Do you want your filters to be capable to handle multi channels, so you want multiple parallel filters, one for each audio channel with the same parameters? Or do you want to split the entire input signal into multiple copies of the signal, work on each of the copies in parallel and then join the result back together by e.g. summing the paths up?
I want to split the input signal into copes, send one to each filter, and then join them after.
You can use processContextNonReplacing() to use one block as input and another as output.
You’ll need to preallocate all the extra buffers you’ll need and don’t resize them in processBlock(), as this leads to allocation. Use your input block as source, then process through all your filters targeting your other blocks. At the end sum them back up and account for level.
Assuming you meant “split the input signal into copies” and meant summing by “join”, a helper class like this could work for you (untested – just quickly written for the sake of the example)
template <class ProcessorType, size_t numProcessors>
class ParallelProcessors
{
public:
void prepare (const juce::dsp::ProcessSpec& spec)
{
for (size_t i = 0; i < numTempBuffers; ++i)
tempBuffers[i] = juce::dsp::AudioBlock<float> (tempBuffersMemory[i], spec.numChannels, spec.maximumBlockSize);
for (auto& p : processors)
p.prepare (spec);
}
template <class ProcessContext>
void process (const ProcessContext& context)
{
const auto numSamples = context.getInputBlock().getNumSamples();
// The current context might hold smaller blocks than the one that we allocated.
// This is why we make temporary sub-blocks from the pre-allocated temp buffers
std::array<juce::dsp::AudioBlock<float>, numTempBuffers> processingTempBlocks;
// Let the first processors process with a non-replacing context that writes to the
// temp buffers
for (size_t i = 0; i < numTempBuffers; ++i)
{
processingTempBlocks[i] = tempBuffers[i].getSubBlock (0, numSamples);
processors[i].process (juce::dsp::ProcessContextNonReplacing (context.getInputBlock(), processingTempBlocks[i]));
}
// Let the last processor process the context passed in so that it writes to the
// desired output block
processors.back().process (context);
// Accumulate the temporary block data into the output buffer
for (auto& tempBlock : processingTempBlocks)

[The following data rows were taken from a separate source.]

First-principles data

HSE06 predicts that the (110) surface of GaAl2P3 (space group Cmc21) (7.6 Å film) has an ionization energy of 6.23 eV.
r²SCAN+D3(BJ) gives an InAl₃P₃Sb(112̄0) slab (space group R3m) (4.1 Å film) an ionization energy of 5.85 eV.
HSE06 gives a thortveitite-type Mn₂As₂O₇(110) slab (15.7 Å film) (remark: not the ground state) an ionization energy of 6.84 eV.
r2SCAN predicts that a BaV₂O₆(010) slab (space group C2/m) (3.7 Å film) has an ionization energy of 7.19 eV.
HSE06 predicts that a Rb₂CdF₄(001) slab (space group I4/mmm) (6.9 Å film) has an ionization energy of 6.84 eV.
PBEsol gives the (100) surface of CsRb4Br5 (space group I4/mmm) (9.8 Å film) an ionization energy of 5.45 eV.
HSE06 predicts that a (110) film of Pb3S2I2 (about 12 Å thick (on the ordered crystal's own axes)) has an ionization energy of 5.75 eV.
HSE06 gives a Cs₂ZrCl₄Br₂(110) slab (space group C2/m) (12.7 Å film) an ionization energy of 6.86 eV.
optB88-vdW predicts that a SrYAuSe₃(010) slab (space group P2₁/m) (4.1 Å film) has an ionization energy of 5.38 eV.
HSE06+D3(BJ) gives a 2D form of Bi₅SbS₂Te₇ (space group Cm) (2 layers) an ionization energy of 5.55 eV.
r2SCAN gives the (110) surface of Cu2CdSiS2Te2 (space group Fmm2) (8.6 Å film) an ionization energy of 5.40 eV.
TM predicts that a Sn₂Ge₃S₂Se₃(010) slab (space group Cm) (7.9 Å film) has an ionization energy of 4.71 eV.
InGaZnO4 in the amorphous phase, Ga atom (bonded to 4 O; 2.98 Å from the defect) at interstitial H (charge -1; as H on metal; nearest metals Zn at 1.6 Å, In at 2.0 Å, Zn at 2.5 Å, Zn at 2.5 Å and Ga at 3.0 Å) / HSE06 on r2SCAN geometries (remark: such values missed their lab check; a learned potential made the glass; usually not the lowest form at this charge; the sign means little, as η is near 1) / ⁷¹Ga quadrupole coupling constant (C_Q): 9.9 MHz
Calculated properties

Compound & Symmetry & System & Functional & Remark & Result & measured \\
\hline
Al4TeSeS2 & P3m1 & - & PBE+D3(BJ) & - & formation energy per atom -0.64 eV/atom & - \\
PbBi$_2$SnO$_6$ & R3 & - & revPBE & doubtful: it includes the strain energy of another functional's geometry & formation energy per atom -1.03 eV/atom & - \\
wurtzite aluminum nitride & - & - & GGA-PBE & - & cell volume per atom 10.6 Å^3/atom & volume 10.43 Å³/atom (diffraction) \\
GaInAsBi & P3m1 & - & PBE+D3 & - & formation energy per atom -0.11 eV/atom & - \\
PbCaH$_4$ & Pmn2$_1$ & - & GGA-PBEsol & - & cell volume per atom 12.4 Å^3/atom & - \\
LuFeCrO$_4$ & R3m & - & GGA-PBE & - & cell volume per atom 12.3 Å^3/atom & - \\
ReMoS$_2$Se$_2$ & P3m1 & - & PBE+D3(BJ) & - & cell volume per atom 18.1 Å^3/atom & - \\
Sr2BiTaO6 & R-3 & +3% biaxial strain in the (0001) plane, other dimensions held & optB88-vdW & - & calculated bandgap energy 2.43 eV & - \\
ordered Sn$_{1.5}$Ge$_{0.5}$C & P3m1 & at p = 6 GPa & r2SCAN+rVV10 & - & D(E) averaged from about 0.4 eV below to about 0.4 eV above E$_F$ 0.186 states/eV per atom & - \\
Ti$_2$HfCN$_2$ & Imm2 & - & PET-MAD-S 1.6 (machine-learned potential) & - & cell volume per atom 10.6 Å^3/atom & - \\
ordered Mg$_{0.5}$Zn$_{0.5}$O & R3m & -1.2% equibiaxial strain in (0001) & PBE0 & - & calculated smallest direct gap 4.111 eV & Mg0.5Zn0.5O (alloy, P63mc): band gap 4.5 eV (film) \\
hexagonal Gd2O3 & P-3m1 & - & r2SCAN+rVV10 & - & largest single-site spin moment (m$_{max}$) 6.751 μB & - \\
Al$_2$InGaS$_6$ & P$\bar{6}$m2 & - & MACE-MPA-0 (machine-learned potential) & without LO-TO splitting & highest phonon wavenumber at q = 0 (without LO–TO splitting) 459 cm^-1 & - \\
HgO (mercuric oxide) & P3$_1$21 & - & MACE-MPA-0 (machine-learned potential) & - & bulk modulus B 28 GPa & HgO (Pnma): bulk modulus 44 GPa (powder, high-pressure X-ray diffraction) \\
HfGeSi$_2$O$_8$ & Pmmm & +3.6% [100] uniaxial strain, lateral dimensions fixed & HSE06@PBE & - & calculated bandgap energy 3.22 eV & - \\
La2Ni2Ga3Al & Amm2 & - & MACE-MPA-0 (machine-learned potential) & - & bulk modulus B 75 GPa & - \\
RuCuAl$_4$ & Cmmm & -1% equibiaxial strain in (100) & r²SCAN & - & cell volume per atom 13.7 Å^3/atom & - \\
SrGa$_3$ & Pm$\bar{3}$m & - & MACE-MPA-0 (machine-learned potential) & - & Voigt–Reuss–Hill shear modulus 22.92 GPa; Hill Young's modulus E$_H$ 56.26 GPa; stiffness matrix element C11 58.54 GPa; stiffness matrix element C12 22.34 GPa; stiffness matrix element C44 26.84 GPa; Poisson's ratio (Hill) 0.228 & - \\
Ru$_2$Cu$_3$ & R$\bar{3}$m & - & SevenNet-l3i5 (machine-learned potential) & - & bulk modulus B 174 GPa & - \\
HgZn$_4$S$_3$Se$_2$ & Cm & +2% equibiaxial strain in (0001) & GGA-PBEsol & - & cell volume per atom 22.2 Å^3/atom & - \\
HfZrBr$_3$Cl$_3$ & P31m & at p = 2 GPa & PBE+D3(BJ) & - & relative volume change -9.844 % & - \\
Cu$_2$InGaO$_4$ & Pnnm & - & BLYP & doubtful: the gap is so narrow that the bands may be inverted & hole effective mass (harmonic mean over directions) 3.522 m₀ & - \\
ordered GeS$_{0.5}$Te$_{0.5}$ & Cm & -2.25% (100) biaxial strain, out-of-plane dimension fixed & PBE0@PBE & doubtful: the step to a band edge, which was taken from another method's bands, may not hold here & calculated smallest direct gap 1.015 eV & - \\
wurtzite cadmium selenide & - & - & HSE06@PBE & - & calculated bandgap energy 1.43 eV & band gap 1.75 eV (wurtzite, 300 K) \\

context.getOutputBlock() += tempBlock;
}
/** The actual processors */
std::array<ProcessorType, numProcessors> processors;
private:
static constexpr auto numTempBuffers = numProcessors - 1;
std::array<juce::HeapBlock<char>, numTempBuffers> tempBuffersMemory;
std::array<juce::dsp::AudioBlock<float>, numTempBuffers> tempBuffers;
};
It simply wraps a desired number of processors of the same type, makes them work on the same input signal and takes care of allocating and managing some temporary buffers.
Example usage could look like
// An example instance of four IIRs
ParallelProcessors<juce::dsp::IIR::Filter<float>, 4> fourParallelIIRs;
// Assigning some coefficients to each instance by accessing the processors array
for (auto& iir : fourParallelIIRs.processors)

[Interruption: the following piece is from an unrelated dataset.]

DFT results

When C10H4F3NO2S (P21/c, monoclinic) (at 6 gigapascals) is calculated with HSE06+D3(BJ) (remark: doubtful), the directionally averaged hole effective mass (harmonic mean) is 3.984 m_0.

When IrF4 (Fdd2) is calculated with DFT-LDA, the N(E) within ~0.2 eV of EF is 0.745 states/eV per atom, the spin polarization near the Fermi level is -81.96 % and the maximum atom-resolved spin moment is 0.632 μB.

*iir.coefficients = juce::dsp::IIR::ArrayCoefficients<float>::makeBandPass (sampleRate, frequency);
// Preparing the parallel chain
fourParallelIIRs.prepare (spec);
// Processing the parallel chain with some process context
fourParallelIIRs.process (context);
Hope that gives you a good starting point. The code is of course subject to tweaking depending on your specific needs and as I said untested, but I’ve implemented something like that a few times sucessfully
Took a minute to wrap my brain around it but it works! Thank you!